A single hefty policeman is shown dragging, kicking and beating a slender young man in the most bored manner possible. His demeanour is one of irritation rather than anger, as if the young victim's elasticity annoys him. The youth is clearly not a threat to the cop, yet he stomps on the unconscious man's head repeatedly. A friend of the victim tries to help the policeman get the unconscious body into the back of the Vaalwater police van, and he is klapped for his troubles.
According to the New York Times, one bystander says: "Beat him, but don't kill him." This perfectly epitomises the fear, built over generations, that South Africans have of the police: there is a tacit acceptance of the police's right to savagely beat someone in the course of their duties.
WATCH: Police Brutality in Vaalwater.
This and the Daveyton video show us as a nation of people without moral courage, without the backbone to confront inhumanity. We will tolerate, even encourage, violent, fascist policing, as long as we are not the direct victims ourselves.
We are not alien victims of a brutal police – we created them. They are part of our fabric of society, they live among us, they are our fathers and mothers, sons and daughters. It is part of our vigilante or Kommando mentality, of our willingness to resort to mob justice without a qualm, of the mentality that allowed torture and killings to happen at Quatro camp, of torture and execution at John Vorster Square, of looking to our churches for heavenly reward while our finest hunted down 'terrorists' on the borders and in the townships. Of feeding pap en melk to our sons after they return from a long night of housebreaking or car hijacking.
What are we going to do about it? When are we going start healing the soul that's been ruptured so many times that we can hear another news item about another senseless killing and then return to our evening meals? How are we to look at our collective mirror tomorrow morning and still see ourselves as good, sensible people? And continue living as though nothing has happened?
We are certainly reaping what we sowed over the centuries of violence. This scourge will not go away easily.

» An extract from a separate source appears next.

0.0, 0.2547], ["Si", 0.25, 0.25, 0.2547], ["Si", 0.0, 0.5, 0.2547], ["Si", 0.25, 0.75, 0.2547], ["Si", 0.5, 0.0, 0.2547], ["Si", 0.75, 0.25, 0.2547], ["Si", 0.5, 0.5, 0.2547], ["Si", 0.75, 0.75, 0.2547], ["Si", 0.125, 0.375, 0.2123], ["Si", 0.375, 0.125, 0.2123], ["Si", 0.125, 0.875, 0.2123], ["Si", 0.375, 0.625, 0.2123], ["Si", 0.625, 0.375, 0.2123], ["Si", 0.875, 0.125, 0.2123], ["Si", 0.625, 0.875, 0.2123], ["Si", 0.875, 0.625, 0.2123], ["Si", 0.0, 0.25, 0.1698], ["Si", 0.25, 0.0, 0.1698], ["Si", 0.0, 0.75, 0.1698], ["Si", 0.25, 0.5, 0.1698], ["Si", 0.5, 0.25, 0.1698], ["Si", 0.75, 0.0, 0.1698], ["Si", 0.5, 0.75, 0.1698], ["Si", 0.75, 0.5, 0.1698], ["Si", 0.125, 0.125, 0.1274], ["Si", 0.375, 0.375, 0.1274], ["Si", 0.125, 0.625, 0.1274], ["Si", 0.375, 0.875, 0.1274], ["Si", 0.625, 0.125, 0.1274], ["Si", 0.875, 0.375, 0.1274], ["Si", 0.625, 0.625, 0.1274], ["Si", 0.875, 0.875, 0.1274], ["Si", 0.0089, 0.9899, 0.0878], ["Si", 0.2554, 0.2412, 0.0868], ["Si", 0.9982, 0.5022, 0.0877], ["Si", 0.2518, 0.7502, 0.0826], ["Si", 0.4929, 0.0035, 0.0831], ["Si", 0.7445, 0.2531, 0.0856], ["Si", 0.5084, 0.4966, 0.0831], ["Si", 0.7444, 0.7478, 0.0838], ["Si", 0.1227, 0.3678, 0.0517], ["Si", 0.359, 0.117, 0.037], ["Si", 0.1171, 0.8679, 0.0388], ["Si", 0.3818, 0.6218, 0.0418], ["Si", 0.631, 0.3711, 0.0363], ["Si", 0.8793, 0.1199, 0.0533], ["Si", 0.6163, 0.8774, 0.0416], ["Si", 0.8698, 0.6114, 0.0434], ["Si", 0.9984, 0.2433, 0.0112], ["Si", 0.1874, 0.0274, 0.9936], ["Si", 0.9624, 0.7552, 0.0002], ["Si", 0.2533, 0.4758, 0.01], ["Si", 0.4637, 0.2742, 0.0009], ["Si", 0.7804, 0.9838, 0.0106], ["Si", 0.4853, 0.7621, 0.9968], ["Si", 0.803, 0.4558, 0.9951], ["O", 0.4088, 0.6116, 0.854], ["O", 0.3795, 0.4619, 0.7088], ["O", 0.8122, 0.442, 0.5289], ["O", 0.2014, 0.9569, 0.9476], ["O", 0.3263, 0.1662, 0.6077], ["O", 0.5382, 0.418, 0.8959], ["O", 0.5011, 0.2625, 0.7915], ["O", 0.8536, 0.0407, 0.8943], ["O", 0.9939, 0.0841, 0.8271], ["O", 0.9837, 0.047, 0.5597], ["O", 0.6962, 0.2163, 0.9131], ["Si", 0.3206, 0.2125, 0.6566], ["Si", 0.6215, 0.9911, 0.6442], ["O", 0.4677, 0.5382, 0.5709], ["O", 0.7028, 0.5373, 0.5943], ["Si", 0.3229, 0.5303, 0.5587], ["O", 0.9089, 0.9216, 0.7084], ["Si", 0.6737, 0.9055, 0.7973], ["O", 0.9102, 0.254, 0.7765], ["O", 0.7699, 0.2699, 0.4724], ["O", 0.7629, 0.0787, 0.972], ["O", 0.7112, 0.3841, 0.7971], ["O", 0.0394, 0.4946, 0.8099], ["O", 0.3631, 0.8319, 0.8979], ["O", 0.0765, 0.4065, 0.7279], ["Si", 0.7353, 0.0743, 0.9228], ["O", 0.0909, 0.144, 0.9861], ["Si", 0.9846, 0.6265, 0.6261], ["O", 0.9269, 0.6008, 0.5802], ["O", 0.9856, 0.984, 0.4768], ["O", 0.5379, 0.74, 0.7091], ["O", 0.4481, 0.4812, 0.4663], ["Si", 0.8566, 0.0538, 0.8439], ["Si", 0.4084, 0.475, 0.8765], ["O", 0.3792, 0.8435, 0.8202], ["O", 0.4121, 0.9109, 0.4397], ["O", 0.5249, 0.007, 0.6822], ["O", 0.4531, 0.2706, 0.6661], ["O", 0.3581, 0.3785, 0.9952], ["O", 0.636, 0.1058, 0.5522], ["Si", 0.8754, 0.3486, 0.4961], ["Si", 0.5737, 0.4688, 0.5991], ["O", 0.132, 0.1315, 0.4379], ["O", 0.819, 0.2279, 0.5841], ["O", 0.8958, 0.5928, 0.8774], ["O", 0.1251, 0.677, 0.6254], ["O", 0.3293, 0.6672, 0.6633], ["O", 0.7395, 0.6686, 0.5288], ["O", 0.0879, 0.833, 0.5316], ["Si", 0.5002, 0.3958, 0.6865], ["O", 0.6624, 0.1304, 0.6334], ["Si", 0.5563, 0.9797, 0.5547],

DM
- In pictures: The People’s Climate March, New York
- Marikana Commission: Lonmin under a scorching spotlight
- Marikana: When comrades clash, it is the truth that suffers
- Marikana Commission: When ‘warning shots’ kill and wound
- Marikana massacre: The first of Lonmin’s voices are heard
- Marikana Commission: All for naught?
- Marikana Commission: Man and his truth – a story of the policeman who was not afraid
- Will Marikana’s Mr X be a game changer?
- Rape as spectacle, rape as genocide: Notes from Rwanda, 1995
- In photos: The prison of the Rwandan Génocidaires
- The Shell House Massacre: Another piece of the bloody puzzle emerges
- The Truth Elusive: Shell House massacre, 20 years later
- Farlam Commission: More Marikana massacre secrets and lies
- Marikana Commission: The long game reveals itself
- The law, poker and service delivery protests: Up close with Charles Nesson, Messianic US lawman
- Molhem Barakat: Death of a teenage lensman raises ethical concerns of war photography
- Makgabeng: Limpopo's ancient protest art
- Marikana, one year later: the hell above and below ground
- The truth, endangered: Miners' representatives withdraw from Farlam Commission
- As Farlam returns, the truth about the massacre remains a distant, perhaps impossible goal
- Africa’s photojournalists: The wars are not over
- Mandela & me: A journey of uncertainty and perception in the shadow of a legend
- NUM, AMCU, Marikana: ‘Tis the Season to be Bloody
- Thank you, Guptas
- Conflict of Interest, Inc: Mining unions' leaders were representing their members while in corporations' pay
- Chechnya, a story written in blood and tears
- Marikana Commission: Under oath, Phiyega’s bald-faced lie exposed
- A new week, a new town, a new police brutality video
- Marikana aftermath: As the Commission plays on, there's still no equality before the law
- Truth & lies: The saga of the Marikana massacre continues
- Bucket toilets: The lingering shame of Mangaung
- Sebokeng: The lessons of 1984
- Marikana: A cover-up for all to see
- Marikana: Police torturing their way to intimidation
- War: Cosatu vs Amplats strikers. Battlefield: Rustenburg.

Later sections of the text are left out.